A Sharp Universality Dichotomy for the Free Energy of Spherical Spin Glasses
Taegyun Kim
TL;DR
The paper establishes a sharp universality dichotomy for the quenched free energy of spherical spin glasses under heavy-tailed disorder, identifying subcritical, critical, and supercritical regimes relative to the tail exponent $\alpha$ and interaction order $p$. It introduces a tail-adapted normalization that interpolates between Gaussian scaling and extreme-value scaling, and uses a non-intersecting monomial (NIM) reduction to capture extremal-dominant behavior, together with a TAP-type variational formula at criticality that balances spike and bulk contributions.

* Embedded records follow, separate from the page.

# A fitted model's guesses for possibly hypothetical materials

We ran ML-r2SCAN+rVV10 on Pt3Sn (111) in contact with N-terminated MoN (11−20) (remark: this method failed a lab check) and found that its Wad (capped at 2γ_metal) is 1.33 J m⁻².
When K2ZrH2F4 in P3m1, No. 156 is calculated with ML-r²SCAN, the DOS effective mass m*_DOS (holes) is 12.3 m0.
We ran ML-r²SCAN on KTcH2Br8 in P-1, No. 2 and found that its bandgap (r2SCAN, SOC not included) is 0.42 eV.
We ran ML-r²SCAN on the Pt-Y compound Pt7Y in P-6m2, No. 187 and found that its cohesive energy Ec is 5.99 eV atom⁻¹.
When Ti2NiPdP2Ga2 in P-4m2, No. 115 is calculated with ML-r²SCAN, the reflectivity at 650 nm is 50.1 %.
When MgH18C11N3O8 in I-42d, No. 122 is calculated with ML-r2SCAN+rVV10, the predicted volume deformation potential of the minimum direct band gap is 0.49 eV.
We ran ML-r2SCAN+SOC on SrLuAlSeS2 in Cmcm, No. 63 and found that its energy separation of the spin-split conduction bands is 0.0 meV.
We ran ML-r²SCAN on V4GeSe8 in F-43m, No. 216 and found that its constant-volume specific heat capacity at 298 K is 0.334 J/g·K.
When CuPd2Ir in Cmcm is calculated with ML-r²SCAN, the electronic density of states N(EF) with SO coupling is 0.91 per eV per atom.
We ran ML-r²SCAN on the Ca-Cu-Pd compound Ca4CuPd in C2/c, No. 15 and found that its lowest bulk plasmon energy is 9.0 eV.
We ran ML-r²SCAN on the Y-Ir-In-Sn compound YIr2InSn in P4/nmm, No. 129 and found that its visible light transmittance of a 10 nm film is 25.8 %.
We ran ML-r2SCAN+SOC on PbTh(SO4)2 in P-1, No. 2 and found that its energy separation of the spin-split conduction bands is 0.0 meV.
We ran ML-r²SCAN on the Tb-Pd-Ta compound TbPdTa in I4/mmm, No. 139 and found that its real part of the dielectric function at 633 nm is -1.4.
When the Sc-Rh-Pd compound Sc6RhPd5 in Cmmm, No. 65 is calculated with ML-r²SCAN, the bandwidth of hyperbolic dispersion is 0.000 eV.
When amorphous Te0.82Se0.13Si0.05 is calculated with ML-r2SCAN+rVV10 (remark: a learned potential made the glass), the bond length averaged over all bonds is 2.734 Å.
When Ba8Pd2Pt in C2/m is calculated with ML-r²SCAN, the ε2 at 0.75 eV excluding the intraband (Drude) term is 30.1.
A fitted model's guesses for materials that may not exist (not simulated directly)

| crystal | space group | functional | remark | result |
|---|---|---|---|---|
| Ge3B22C4 | P1 | ML-r²SCAN | - | estimated bandgap 2.15 eV |
| Ta2PdS5 | C2/m | ML-r²SCAN | - | E_f -1.02 eV per atom |
| Na2Sr2Sb2MoO11 | P-1 | ML-HSE06 | - | estimated bandgap 3.83 eV |
| non-crystalline ZrSiBOx (Zr:Si:B = 42:39:19) | - | ML-r²SCAN+rVV10 | a learned potential made the glass | ΔE_form -3.15 eV per atom |
| Mg3HfCo8 | P3m1 | ML-r²SCAN | - | modulus of elasticity in shear 49 GPa |
| non-crystalline Sb–Te (35 at.% Sb and 65 at.% Te) | - | ML-HSE06 | a learned potential made the glass | estimated Eg excluding tail states 1.16 eV |
| Fe2W3O12 | R-3 | ML-r²SCAN+U+rVV10 | - | hole effective mass mh* 16.3 m_0 |
| interface of LaxBi1−xLuO3 (x = 0.5) with silver antimonate on a (001) K0.5Na0.5TaO3 substrate | - | an ML model of a dielectric-dependent hybrid with spin–orbit coupling | this method failed a lab check | VBO (La0.5Bi0.5LuO3 relative to AgSbO3) 0.51 eV |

* SrRu2In2 (I4/mmm): ML-r2SCAN reflectance (633 nm) 55.6 %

A fitted model's guesses for possibly hypothetical materials (not calculations)

When the (100) facet of intermetallic Fe2Ru3 (I4/mmm, no. 139) is calculated with ML-r2SCAN, the work function Φ is 4.25 eV.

For mixed spherical models, the authors derive a unified TAP-type variational representation that accounts for mixtures of heavy-tailed and finite-moment layers, yielding a complete universality classification of the quenched free energy across tail exponents. The work connects extremes, bulk Parisi universality, and slice-wise covariance shifts to provide a comprehensive framework for understanding when extremal couplings govern thermodynamics versus when Gaussian Parisi behavior dominates, with potential implications for high-dimensional optimization and inference in heavy-tailed landscapes.
Abstract
We study the free energy for pure and mixed spherical $p$-spin models with i.i.d.\ disorder. In the mixed case, each $p$-interaction layer is assumed either to have regularly varying tails with exponent $α_p$ or to satisfy a finite $2p$-th moment condition. For the pure spherical $p$-spin model with regularly varying disorder of tail index $α$, we introduce a tail-adapted normalization that interpolates between the classical Gaussian scaling and the extreme-value scale, and we prove a sharp universality dichotomy for the quenched free energy. In the subcritical regime $α<2p$, the thermodynamics is driven by finitely many extremal couplings and the free energy converges to a non-degenerate random limit described by the NIM (non-intersecting monomial) model, depending only on extreme-order statistics. At the critical exponent $α=2p$, we obtain a random one-dimensional TAP-type variational formula capturing the coexistence of an extremal spike and a universal Gaussian bulk on spherical slices. In the supercritical regime $α>2p$ (more generally, under a finite $2p$-th moment assumption), the free energy is universal and agrees with the deterministic Crisanti--Sommers/Parisi value of the corresponding Gaussian model, as established in [Sawhney-Sellke'24]. We then extend the subcritical and critical results to mixed spherical models in which each $p$-layer is either heavy-tailed with $α_p\le 2p$ or has finite $2p$-th moment. In particular, we derive a TAP-type variational representation for the mixed model, yielding a unified universality classification of the quenched free energy across tail exponents and mixtures.